■ **Exercise**
From the article on franchisor entitlements under Alberta's Expropriation Act, list every person and every party or organization named by its proper name.

September 26, 2024

A Boost to Franchisor Entitlements under Alberta’s Expropriation Act

by Adrienne Boudreau and Lauren Huxtable

In its recent decision, Edmonton (City) v AW Holdings Corp, 2024 ABCA 92, Alberta’s top court has upheld a decision by the province’s Land and Property Rights Tribunal (LPRT), which dealt with the issue of whether a franchisor who neither owns title to, nor leases land, can be an owner through possession or occupation of that land, or have an interest in it, under provincial expropriation legislation.

The key point here was that the LPRT held, based on a very fact-specific analysis, that the franchisor’s interest in the business operated by its franchisee on land leased by the franchisor’s leasing corporation, pursuant to the franchise agreement was different and separate from an interest as a franchisee and as a sublessor. Based on its interest as a franchisor under its franchise agreement, the franchisor was entitled to control over the business activities of the franchisee and to income for the use of the franchise system, which was based on a right for compensation for expropriation of that land.

The case is novel, as it indirectly, and in the limited context of expropriation under the Expropriation Act, RSA 2000, c E-13 (“Act”), recognizes and affirms the party’s interests within a franchise relationship. The case recognizes that, for brick-and-mortar locations, where there is a sublease relationship, the franchisor (and not just the franchisor’s leasing company) may have an interest in the land. The overreaching implications of this case may be limited, as the court’s analysis is highly fact-dependent and dependent on the specifics of the Act. However, a takeaway for Canadian franchise counsel may be to balance the protective intent of having a separate leasing company with having some nexus between the franchisor and the premises. Counsel may find it a good idea to review their current forms of sublease to consider these issues.

■ **Supplied records**
PBEsol predicts that tetragonal Ni₂AuCu (space group P4mm) has an average volume per atom of 12 Å^3/atom.
BEEF-vdW gives a neutral Ni-on-Cu antisite (next to 12 Cu) in NiCu3 (space group P4/mmm) (32-atom cell, Ni-rich) (remark: doubtful: it includes the strain energy of another functional's geometry) an energy of formation of 0.1 eV.
r2SCAN-L gives trigonal ScCo₂ZnGe₂ (space group P3̄m1) (remark: doubtful: it includes the strain energy of another functional's geometry) an E_form of -0.4 eV/atom.
HSE06 gives the (110) face of L21 NbCo₂Al (slab thickness = 8.3 Å) (remark: doubtful: it includes the strain energy of another functional's geometry) a surface energy of 2.8 J m-2.
rVV10 predicts that Ni2CuTe2S4 (space group Cm) has an E_form of -0.2 eV/atom.
HSE06 predicts that arsenic at the sulfur position (AsS) (site 2 of 2) in a sheet of Mo₃S₂Se₄ (As doping level: 16.7%) (remark: doubtful) has an EA of 5.2 eV.
LDA predicts that an isolated sheet of HfZrTaSe₆ has an electronic DOS in a window of about ±0.4 eV centered on the Fermi energy of 0.360 states/eV per atom.
r2SCAN predicts that an isolated sheet of ordered BiSbS₁.₅Se₁.₅ (remark: doubtful) has an EA of 4.4 eV.
PET-OMat-S (machine-learned potential) gives a neutral nitrogen-on-phosphorus antisite defect (NP) in tetragonal In₅NP₄ (space group I4̄) (30-atom supercell, elemental reference states) an energy of formation of 1.2 eV.
r2SCAN gives normal spinel nickel aluminum oxide a spin polarization around the Fermi energy of -100 % and a highest spin magnetic moment among all atomic sites of 1.642 μ_B.
HSE06 predicts that the (010) face of monoclinic ordered CdS₀.₄Se₀.₄Te₀.₂ (space group Cm) (slab thickness = 4.3 Å) has a surface energy of 0.2 J m-2.
MACE-MPA-0 (machine-learned potential) predicts that a neutral vacancy on the aluminum sublattice (VAl) (next to 3 As and 1 Sb) in triclinic ordered In₀.₂₅Al₀.₇₅As₀.₇₅Sb₀.₂₅ (space group P1) (32-atom supercell, elemental reference states) has an energy of formation of 2.2 eV.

■ **Response**
Adrienne Boudreau
Lauren Huxtable
Edmonton (City)
AW Holdings Corp
Land and Property Rights Tribunal (LPRT)